Colorado River Water Plan

Colorado River Water Plan

Maura Bennett
Maura Bennett
Seven Western states that rely on the Colorado River for water have reached a consensus on a landmark plan to voluntarily reduce water usage. The Associated Press reported the new strategy is part of an effort to safeguard the river, which serves 40 million people and irrigates 7,812 square miles of farmland, in an era of worsening drought and climate change.

The drought contingency plan is "meant to avoid a crisis on the river," according to U.S. Bureau of Reclamation Commissioner Brenda Burman.

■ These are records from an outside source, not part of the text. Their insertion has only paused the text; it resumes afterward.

wurtzite InN in #186, under biaxial strain of +3% in the (0001) plane
functional: HSEsol
remark: doubtful: the step to a band edge, which was taken from another method's bands, may not hold here
calculated min. direct gap: 0.435 eV
experiment: unstrained InN (wurtzite, P63mc): band gap = 0.69 eV (0 K)

rock salt CaO, pressure: 4 GPa
functional: HSE06@PBE
calculated min. direct gap: 6.016 eV
experiment: CaO (NaCl structure, Fm-3m) at ambient pressure: smallest direct gap = 6.88 eV (2 K, at X)

Sn2SSe in Pmm2
functional: MS2
calculated E_gap: 0.00 eV

RbNbSe3 in #38
functional: DFT (PBEsol)
compression modulus: 33 GPa

TaWSe2S2, two-dimensional (2D) nanosheet
functional: PET-OMat-S (machine-learned potential)
heat of formation: -0.82 eV per atom

Mo2SSeTe2 in Cm
functional: SevenNet-0 (machine-learned potential)
remark: doubtful: it includes the strain energy of another functional's geometry
heat of formation: -0.55 eV per atom

AuAg2Sn in P-6m2
functional: PBEsol+D3(BJ)
remark: doubtful
mean density of states in a window of roughly ±0.2 eV centred on EF: 0.307 states/eV per atom
Fermi-surface average of vF: 10.52 10⁵ m/s

CdCrF4 in #140, strained +4.5% in shear between [110] and [001]
functional: DFT (PBE)
largest single-site spin moment (m_max): 3.650 μB
strain-induced change in total energy: 2.578 meV atom⁻¹
stress in shear: 1.364 GPa

Al3GaAs4 in P-43m, -0.75% biaxial strain in the (111) plane
functional: GW (G0W0@PBEsol)
calculated min. direct gap: 1.792 eV
experiment: unstrained Ga0.25Al0.75As (alloy, F-43m): smallest direct gap = 2.42 eV (300 K, Schottky barrier photoresponse)

ordered W0.8Mo0.2 in #12, under biaxial strain of +0.8% in the (100) plane
functional: DFT (PBEsol)
mean density of states in a window of roughly ±0.2 eV centred on EF: 0.496 states/eV per atom
strain-induced change in total energy: 3.230 meV atom⁻¹
average in-plane stress (tensile positive): 4.256 GPa

ordered Sn0.0625Ge0.1875Si0.75 in #8, under biaxial strain of +2.4% in the (100) plane
functional: DFT (PBEsol)
average volume per atom: 22.0 Å^3/atom

La2Ni2I in P-6m2, -1.5% biaxial strain in the (11-20) plane
functional: DFT (PBEsol)
unit cell dimension a: 4.035 Å
c-axis length: 8.576 Å
density: 7.052 g/cm³
average nearest-neighbour interatomic distance: 2.789 Å
minimum first-shell coordination distance d_min of I: 3.406 Å
longest I bond length in the first coordination shell: 3.407 Å
experiment: unstrained La2Ni2I (P-6m2): a = 4.139, c = 8.814 Å (296 K, X-ray diffraction)

CaSnH4 in P-6m2
functional: DFT (PBEsol)
remark: doubtful: it includes the strain energy of another functional's geometry
heat of formation: -0.13 eV per atom

ordered SrHf0.5Zr0.5O3 in #25
functional: MACE-MPA-0 (machine-learned potential)
lowest optical-branch frequency at the BZ center (negative for an imaginary mode): 44.54 cm⁻¹

Sb2Se2Te, sheet, +1.5% uniaxial strain in its plane, at right angles to a shortest lattice vector
functional: HSE06@PBE
calculated E_gap: 1.14 eV

zinc blende HfN
functional: DFT (PBEsol)
heat of formation: -1.62 eV per atom
experiment: HfN (B1, Fm-3m): formation enthalpy = -88.2 kcal/mol, or -1.91 eV/atom (298 K)

ordered Sr0.5Ca0.5TaO3 in #44
functional: DFT (r2SCAN)
mean density of states in a window of roughly ±0.2 eV centred on EF: 0.272 states/eV per atom

ordered W0.5Mo0.5SSe in #156, under biaxial strain of +3% in the (0001) plane
functional: PBE+D3(BJ)
average volume per atom: 19.5 Å^3/atom

HfSn2Te3S2Se, two-dimensional (2D) nanosheet, in-plane εxx = εyy = +0.5%
functional: DFT (PBE)
mean density of states in a window of roughly ±0.2 eV centred on EF: 0.227 states/eV per atom
strain-induced change in total energy: 0.475 meV atom⁻¹
mean in-plane 2D stress (positive = tensile): 0.318 N/m

BAlP2 in #160
functional: DFT (PBEsol)
average electron effective mass: 0.32 m_0

ordered GaP0.5As0.5 in #160
functional: GFN1-xTB (tight binding)
single-crystal elastic constant C44: 29.95 GPa
isotropic Poisson ratio (VRH): 0.273
empirical-model Hv: 5.070 GPa
longitudinal sound velocity vl (polycrystalline): 4.948 km s⁻¹
polycrystalline transverse sound velocity: 2.765 km s⁻¹
θD from the mean sound velocity: 321.4 K

W2PtS6 in P3m1
functional: PBE+D3(BJ)
average volume per atom: 17.8 Å^3/atom

ordered Hf0.5Ti0.5C in #187
functional: DFT (PBEsol)
remark: without LO-TO splitting
highest Γ-point phonon frequency: 690 cm⁻¹

β-InSe in #194, under biaxial strain of -1.5% in the (0001) plane
functional: PBE+D3(BJ)
lowest optical-branch frequency at the BZ center (negative for an imaginary mode): 15.66 cm⁻¹

Sc2Ga2SbN5 in #119
functional: DFT (PBEsol)
density: 5.069 g/cm³
average nearest-neighbour interatomic distance: 2.053 Å
unit cell dimension a: 3.343 Å
c-axis length: 24.68 Å
average of the 4 shortest interatomic distances from the Sb site: 2.282 Å

Nb3HfO8 in Immm
functional: MACE-MPA-0 (machine-learned potential)
average volume per atom: 12.4 Å^3/atom

thiospinel ZnCo2S4, under biaxial strain of -1.2% in the (110) plane
functional: PET-OMAD-S (machine-learned potential)
average volume per atom: 15.0 Å^3/atom

ordered Mo0.75W0.25SSe, two-dimensional (2D) nanosheet
functional: hybrid DFT (HSE06)
calculated E_gap: 2.22 eV

LaIr3Ge2 in #191, uniaxial strain ∥ [1-100]: -1.5%
functional: DFT (PBEsol)
remark: without LO-TO splitting
highest Γ-point phonon frequency: 273 cm⁻¹

Ca2AlTaO6 in #87, uniaxial strain ∥ [100]: -2%
functional: HSE06@PBE
calculated E_gap: 5.94 eV

Fe2Co3Pd3 in #69
functional: DFT (PBEsol)
density: 10.17 g/cm³
average nearest-neighbour interatomic distance: 2.591 Å
unit cell dimension a: 7.304 Å
cell parameter along the b axis: 7.355 Å
c-axis length: 7.388 Å
average of the 12 shortest interatomic distances from the Pd site: 2.598 Å

AgAlTe2 in #38, pressure: 2 GPa
functional: PBE+D3(BJ)
average volume per atom: 24.8 Å^3/atom
experiment: AgAlTe2 (I-42d) at ambient pressure: volume = 29.31 Å³/atom (diffraction)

First-principles data

Cd3HgZnTe5 (R3m), (11-20) surface, 9.2 Å film | DFT-PBE | avg. NN distance rNN 2.765 angstrom | separation of the film's two opposite outermost atomic planes 7.632 angstrom | minimum interatomic distance 2.623 angstrom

That crisis was exactly what Brad Udall, a senior scientist at Colorado State University and an expert on water supplies in the West warned a congressional panel about last month

He said the drought contingency plan only buys more time to implement more permanent solutions and leaves difficult decisions for that next plan.

This plan needs to be a climate change plan for the basin. The planning process should be open and inclusive. It should solved the overuse problem in the lower basis and should prepare for extended low flows. It should also revisit the longstanding assumptions about how the river is being managed including the upper basin so called delivery obligation who bears the burden of solving the lower basin's overuse and how the reservoirs are operated.

The agreement says that, states, municipal water managers, farmers, and industries will work collectively to keep the river's major reservoirs at sustainable levels.

Udall suggested the Federal government has a major role to play in lowering the burden on agriculture.

He says negotiations on the permanent water plan should begin next year.